The bodies of eight climbers – four South Koreans and four Nepali guides – were spotted near the wreckage of their camp by a rescue team yesterday morning, but strong winds were hampering the search effort.
A fifth South Korean climber was initially reported missing, but officials later confirmed he was at the camp when the deadly storm hit Friday and also perished.
“A mountain expedition of five South Korean nationals and four foreigners were swept off by strong winds at the base camp during their climb to Mount Gurja. (They) fell off a cliff and died,” the South Korean foreign ministry said in a statement.

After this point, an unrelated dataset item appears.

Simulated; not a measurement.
{"formula": "C11H11N3", "space_group": "C2", "property": "relaxed structure and formation energy", "method": {"name": "r²SCAN+rVV10", "program": "dft", "known_error": "On molecular and organic crystals with hydrogen in our tests, none with a Hubbard U, it put 14 formation energies 0.1 eV per atom below their measured enthalpies, and made volumes 5% too small, on average. Its competing phases and elements may have used any of our builds. Put on one zero, their energies agreed within 0.13 meV per atom in nine of ten, but about one magnetic run in fifty ended in another state."}, "notes": ["The hull is built from a list of measured and predicted phases of these elements, in the same method. Most of those were relaxed by a learned potential and then loosely by DFT, which in a few left the potential's cell as it was.", "The formation energy leaves out zero-point energy, which matters with so much hydrogen, and in our tests those of compounds rich in N–H bonds lay 0.06 to 0.19 eV per atom below their measured enthalpies.", "The cohesive energy is relative to free atoms, and not to free molecules.", "An organic compound can lie far above the hull and still keep, since its bonds change only over high barriers.", "The groups are judged by their atoms' distances, and leave out bonds to metals.", "A label such as C1 counts that element's sites, in the structure's order.", "The formation energy is relative to graphite, H₂ molecules and N₂ molecules.", "Our list of phases has no other structure of this formula, so none was compared.", "In a crystal of molecules, the gap in r²SCAN+rVV10 was typically 35 to 45% narrower than by G₀W₀ in our tests."], "structure": {"cell": {"a": 17.85, "b": 5.444, "c": 11.28, "beta": 124.52}, "sites": [["C", "4c", 0.0813, 0, 0.4228], ["C", "4c", 0.0841, 0.0491, 0.3035], ["C", "4c", 0.0892, 0.4671, 0.7887], ["C", "4c", 0.1202, 0.1626, 0.5376], ["C", "4c", 0.1283, 0.2648, 0.3019], ["C", "4c", 0.1423, 0.6776, 0.831], ["C", "4c", 0.1478, 0.5253, 0.0217], ["C", "4c", 0.1612, 0.484, 0.1572], ["C", "4c", 0.1628, 0.3764, 0.5363], ["C", "4c", 0.167, 0.4255, 0.4193], ["C", "4c", 0.1792, 0.7152, 0.9777], ["H", "4c", 0.0241, 0.7307, 0.1939], ["H", "4c", 0.0479, 0.8341, 0.4235], ["H", "4c", 0.0617, 0.9238, 0.1179], ["H", "4c", 0.0477, 0.3787, 0.6851], ["H", "4c", 0.0626, 0.222, 0.9071], ["H", "4c", 0.1172, 0.1224, 0.6289], ["H", "4c", 0.1527, 0.7902, 0.7628], ["H", "4c", 0.1932, 0.5036, 0.6261], ["H", "4c", 0.2029, 0.6205, 0.2405], ["H", "4c", 0.2004, 0.592, 0.4196], ["H", "4c", 0.2228, 0.8637, 0.045], ["N", "4c", 0.0396, 0.9034, 0.1824], ["N", "4c", 0.0932, 0.3772, 0.9045], ["N", "4c", 0.1238, 0.2989, 0.1758]], "relaxed_in": "r²SCAN+rVV10", "before_relaxation": {"source": "a measured one from the Crystallography Open Database", "space_group": "C2", "cell": {"a": 18.373, "b": 5.489, "c": 11.369, "beta": 124.22}, "sites": [["C", "4c", 0.081, 0, 0.4224], ["C", "4c", 0.0825, 0.0505, 0.3027], ["C", "4c", 0.0903, 0.461, 0.792], ["C", "4c", 0.1214, 0.1589, 0.538], ["C", "4c", 0.127, 0.2604, 0.3024], ["C", "4c", 0.1434, 0.6654, 0.8344], ["C", "4c", 0.1471, 0.5179, 0.023], ["C", "4c", 0.1598, 0.4755, 0.1583], ["C", "4c", 0.1646, 0.3671, 0.5375], ["C", "4c", 0.1675, 0.4166, 0.42], ["C", "4c", 0.1793, 0.702, 0.9805], ["H", "4c", 0.0182, 0.7657, 0.1861], ["H", "4c", 0.0528, 0.8597, 0.4245], ["H", "4c", 0.0553, 0.9147, 0.125], ["H", "4c", 0.0579, 0.394, 0.6998], ["H", "4c", 0.0642, 0.2437, 0.906], ["H", "4c", 0.1194, 0.1243, 0.6196], ["H", "4c", 0.1541, 0.7667, 0.7741], ["H", "4c", 0.1928, 0.4777, 0.619], ["H", "4c", 0.1974, 0.5837, 0.2375], ["H", "4c", 0.1993, 0.5687, 0.4197], ["H", "4c", 0.2181, 0.8287, 0.0386], ["N", "4c", 0.0362, 0.91, 0.1804], ["N", "4c", 0.093, 0.3729, 0.9068], ["N", "4c", 0.1219, 0.2956, 0.1747]]}}, "values": {"formation_energy_eV_per_atom": -0.02, "energy_above_hull_meV_per_atom": 181, "cohesive_energy_eV_per_atom": 5.01, "band_gap_eV": 2.17, "gap_is_direct": false, "least_direct_gap_eV": 2.2, "density_g_per_cm3": 1.36, "volume_Å3_per_atom": 9.03, "magnetic_order": "none", "covalent_groups_of_non_metals_per_formula_unit": {"C11H11N3": 1}, "dimensions_of_bonding": 0, "is_polar": true, "nearest_neighbours_Å": {"H–N": 1.01, "C–H": 1.08, "C–N": 1.29}, "neighbours": {"C1, C4, C6, C9, C10 and C11": "1 H at 1.08 to 1.09 Å and 2 C at 1.39 to 1.41 Å (C–C–C 107 to 121°)", "C2, C5 and C7": "1 N at 1.37 to 1.39 Å and 2 C at 1.39 to 1.42 Å", "C3 and C8": "1 H at 1.08 to 1.09 Å, 1 N at 1.29 to 1.36 Å and 1 C at 1.39 to 1.42 Å (N–C–C 108 to 121°)", "H1": "1 N at 1.01 Å, facing 1 N at 2.59 Å (N–H···N 148°)", "H2, H4, H6, H7, H8, H9, H10 and H11": "1 C at 1.08 to 1.09 Å", "H3": "1 N at 1.01 Å, facing 1 N at 2.79 Å (N–H···N 128°, beyond van der Waals contact), with 1 N to the side at 2.24 Å (N–H···N 103°)", "H5": "1 N at 1.02 Å, facing 1 N at 2.29 Å (N–H···N 157°)", "N1": "2 H at 1.01 Å (116° apart) and 1 C at 1.38 Å", "N2": "1 H at 1.02 Å and 2 C at 1.36 and 1.37 Å (C–N–C 110°)", "N3": "2 C at 1.29 and 1.39 Å (122° apart)"}, "lowest_mixture_of_other_formulas": [{"formula": "NH3", "space_group": "P2_13", "share_of_atoms": 0.48, "formation_energy_eV_per_atom": -0.365, "structure_is_from": "the Materials Project"}, {"formula": "C", "share_of_atoms": 0.42}, {"formula": "CH4", "space_group": "I-43m", "share_of_atoms": 0.1, "formation_energy_eV_per_atom": -0.258, "structure_is_from": "the Materials Project"}], "energy_above_that_mixture_meV_per_atom": 181}, "measured": ["Measured at 122 K: a = 18.373 Å, b = 5.489 Å, c = 11.369 Å and β = 124.22° (Munro et al., New Journal of Chemistry, 2004; COD 7050128). The relaxed volume is 4.7% smaller. In the measured cell, the relaxed fractional coordinates put every atom but H within 0.09 Å of its measured place, and every H within 0.24 Å. A measured place of H is often rough, above all where it was found with X-rays, which hardly see H and put it too near the atom that it is bonded to."], "notes_on_the_results": {"notes": ["DFT reaches this structure both by itself and after a learned potential has taken the relaxation's first steps. No distortion of lower symmetry was looked for, except any that an order of spins or orbitals brings, so the crystal may be unstable against one.", "The strongest bonds, judged by their lengths, form separate C₁₁H₁₁N₃ groups, and the shortest contact between those is H–H at 2.19 Å. Between atoms other than H it is C–N at 3.21 Å.", "No moments survive from a start with parallel spins.", "The band gap is indirect, from Γ to the zone-boundary point k = (1, 0, 0). The least direct gap lies at the zone-boundary point k = (1, 0, 0). Here k is in the reciprocal axes of the conventional cell."]}, "run_times": {"relaxation_and_ground_state": ["The learned potential PET-MAD, first guess at the structure, which DFT may not use (50 atoms): 36 s on 4 vCPUs (AMD EPYC).", "r²SCAN+rVV10 single point, 2 runs (50 atoms, 24 k-points, spin-polarised): 16 s each on 16 vCPUs (AMD EPYC).", "r²SCAN+rVV10 relaxation, 5 runs (50 atoms): from 11 s (24 k-points, 2 steps) to 69 s (108 k-points, 2 steps) on 16 vCPUs, summing to 2.5 min.", "r²SCAN+rVV10 single point with band energies, 3 runs (50 atoms, 24 k-points): from 12 s (bands at 26 k-points) to 29 s (bands at 75 k-points) on 16 vCPUs (AMD EPYC), summing to 59 s.", "Together these used 67 vCPU-minutes."]}}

Helicopter pilot Siddartha Gurung was among the first people to reach the site after the deadly storm and described a scene of total destruction.
He said all the tents had been flattened, reduced to a tangled mess of tarpaulin and broken poles, and the climbers’ bodies were scattered across a wide area, including some in a riverbed some 500m (1,640ft) away from the main camp.

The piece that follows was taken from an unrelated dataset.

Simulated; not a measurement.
{"formula": "Li3Mg2SbS6", "space_group": "C2/m", "property": "relaxed structure and formation energy", "method": {"name": "r²SCAN", "program": "dft", "known_error": "On compounds other than oxides and halides in our tests, it missed measured formation enthalpies by 0.06 eV per atom and volumes by 1.6% on average. Its competing phases and elements may have used any of our builds. Put on one zero, their energies agreed within 0.13 meV per atom in nine of ten, but about one magnetic run in fifty ended in another state."}, "notes": ["A learned potential took the relaxation's first steps, and DFT finished it. No distortion of lower symmetry was looked for, except any that an order of spins or orbitals brings, so the crystal may be unstable against one.", "The values with spin–orbit coupling rest on a further run, with no atom moved. All the others leave it out.", "The hull is built from a list of measured and predicted phases of these elements, in the same method. Most of those were relaxed by a learned potential and then loosely by DFT, which in a few left the potential's cell as it was.", "A label such as Li1 counts that element's sites, in the structure's order.", "The formation energy is relative to bcc Li, hcp Mg, rhombohedral Sb and orthorhombic S₈.", "Our list of phases has no other structure of this formula, so none was compared.", "The gap in r²SCAN is typically 20 to 30% too narrow, by our tests."], "values": {"formation_energy_eV_per_atom": -1.207, "energy_above_hull_meV_per_atom": 16, "cohesive_energy_eV_per_atom": 3.58, "band_gap_eV": 1.3, "gap_is_direct": false, "least_direct_gap_eV": 1.41, "density_g_per_cm3": 2.96, "volume_Å3_per_atom": 17.96, "magnetic_order": "none", "formation_energy_with_spin_orbit_eV_per_atom": -1.204, "band_gap_with_spin_orbit_eV": 1.31, "least_direct_gap_with_spin_orbit_eV": 1.42, "dimensions_of_bonding": 3, "is_polar": false, "nearest_neighbours_Å": {"Sb–S": 2.5, "Li–S": 2.54, "Mg–S": 2.6}, "neighbours": {"Li1": "6 S (4 at 2.64 and 2 at 2.72 Å) [LiS₆ octahedron, angles 85 to 95°]", "Li2": "6 S (2 at 2.54, 2 at 2.61 and 2 at 2.87 Å) [LiS₆ octahedron, uneven bonds, angles 86 to 99°]", "Mg": "6 S (4 at 2.60 and 2 at 2.62 Å) [MgS₆ octahedron, angles 85 to 93°]", "Sb": "6 S (2 at 2.50 and 4 at 2.51 Å) [SbS₆ octahedron]", "S1": "1 Sb at 2.50 Å, 3 Li (2 at 2.54 and 1 at 2.72 Å) and 2 Mg at 2.60 Å", "S2": "1 Sb at 2.51 Å, 2 Mg at 2.60 and 2.62 Å and 3 Li (1 at 2.61, 1 at 2.64 and 1 at 2.87 Å)"}, "shortest_distances_of_other_pairs_Å": {"Li–Li": 3.31, "Li–Sb": 3.63, "Mg–Mg": 3.66, "Mg–Sb": 3.67, "Li–Mg": 3.73}, "lowest_mixture_of_other_formulas": [{"formula": "Li3SbS4", "space_group": "Pmn2_1", "share_of_atoms": 0.667, "formation_energy_eV_per_atom": -0.995, "structure_is_from": "the Materials Project"}, {"formula": "MgS", "space_group": "Fm-3m", "share_of_atoms": 0.333, "formation_energy_eV_per_atom": -1.677, "structure_is_from": "the Materials Project"}], "energy_above_that_mixture_meV_per_atom": 16}, "structure": {"cell": {"a": 6.375, "b": 11.073, "c": 6.455, "beta": 108.94}, "sites": [["Li", "2a", 0, 0, 0], ["Li", "4g", 0, 0.3507, 0], ["Mg", "4h", 0, 0.1684, 0.5], ["Sb", "2d", 0, 0.5, 0.5], ["S", "4i", 0.2529, 0, 0.7326], ["S", "8j", 0.2375, 0.3399, 0.739]], "relaxed_in": "r²SCAN", "before_relaxation": {"source": "a guess, made by putting other elements into another crystal's structure, and relaxing or resizing it with learned potentials", "space_group": "C2/m", "cell": {"a": 6.372, "b": 11.082, "c": 6.454, "beta": 108.92}, "sites": [["Li", "2a", 0, 0, 0], ["Li", "4g", 0, 0.3502, 0], ["Mg", "4h", 0, 0.1681, 0.5], ["Sb", "2d", 0, 0.5, 0.5], ["S", "4i", 0.2529, 0, 0.7329], ["S", "8j", 0.2378, 0.3397, 0.739]]}}, "notes_on_the_results": {"notes": ["Through its 6 S, each Li shares edges with 6 Li, 4 Mg and 2 Sb, and corners with 4 Mg and 2 Sb. Through its 6 S, Mg shares edges with 6 Li, 3 Mg and 3 Sb, and corners with 6 Li. Through its 6 S, Sb shares edges with 6 Li and 6 Mg, and corners with 6 Li.", "The relaxed crystal is itself among the listed phases, one built by analogy with a form of Na₃Mg₂SbS₆.", "No moments survive from a start with parallel spins.", "The band gap is indirect, from the zone-boundary point k = (0, 1, 0) to a point near k = (0.64, 0, −0.5). The least direct gap lies at a point near k = (0.65, 0.02, −0.55). Here k is in the reciprocal axes of the conventional cell."]}, "run_times": {"relaxation_and_ground_state": ["The learned potential PET-MAD, first guess at the structure, which DFT may not use (12 atoms): 13 s on 4 vCPUs (AMD EPYC).", "r²SCAN single point, 3 runs (12 atoms): from 6 s (3×3×3 k-mesh) to 9 s (192 k-points) on 4 vCPUs, summing to 23 s.", "r²SCAN relaxation (12 atoms, 36 k-points, 4 steps): 8 s on 4 vCPUs (AMD EPYC).", "r²SCAN single point with band energies, 2 runs (12 atoms, 36 k-points): 4 s (bands at 92 k-points) and 6 s (bands at 119 k-points) on 16 vCPUs.", "r²SCAN single point with band energies (12 atoms, 36 k-points, bands at 51 k-points): 13 s on 4 vCPUs (Intel Xeon).", "r²SCAN+SOC single point with band energies (12 atoms, 3×3×3 k-mesh, bands at 13 k-points): 6 s on 16 vCPUs (AMD EPYC).", "Together these used 8.1 vCPU-minutes."]}}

“Everything is gone, all the tents are blown apart,” Gurung said.
Gurung landed a helicopter just above the expedition team’s camp and attempted to descend to the campsite with a group of local villagers, but icy and unstable conditions meant they were unable to retrieve any of the bodies.
Rescue officials tried to send a second helicopter to the site but it was unable to fly due to strong winds, police spokesman Sailesh Thapa said.
Another attempt will be made Sunday, he added.
The storm is the deadliest incident to hit Nepal’s mountaineering industry since 18 people were killed at Mt Everest’s base camp in 2015 in an avalanche triggered by a powerful earthquake.
The previous year, 16 Sherpas were killed on Everest when an avalanche swept through the Khumbu Icefall during the busy Spring climbing season. Then in October, a freak blizzard killed more than 40 tourists and their guides in the Annapurna region, a disaster that was largely blamed on poor weather forecasting and lacklustre safety standards in Nepal’s poorly regulated trekking industry.
Mountain weather is known for being unpredictable with strong winds capable of throwing a person off balance.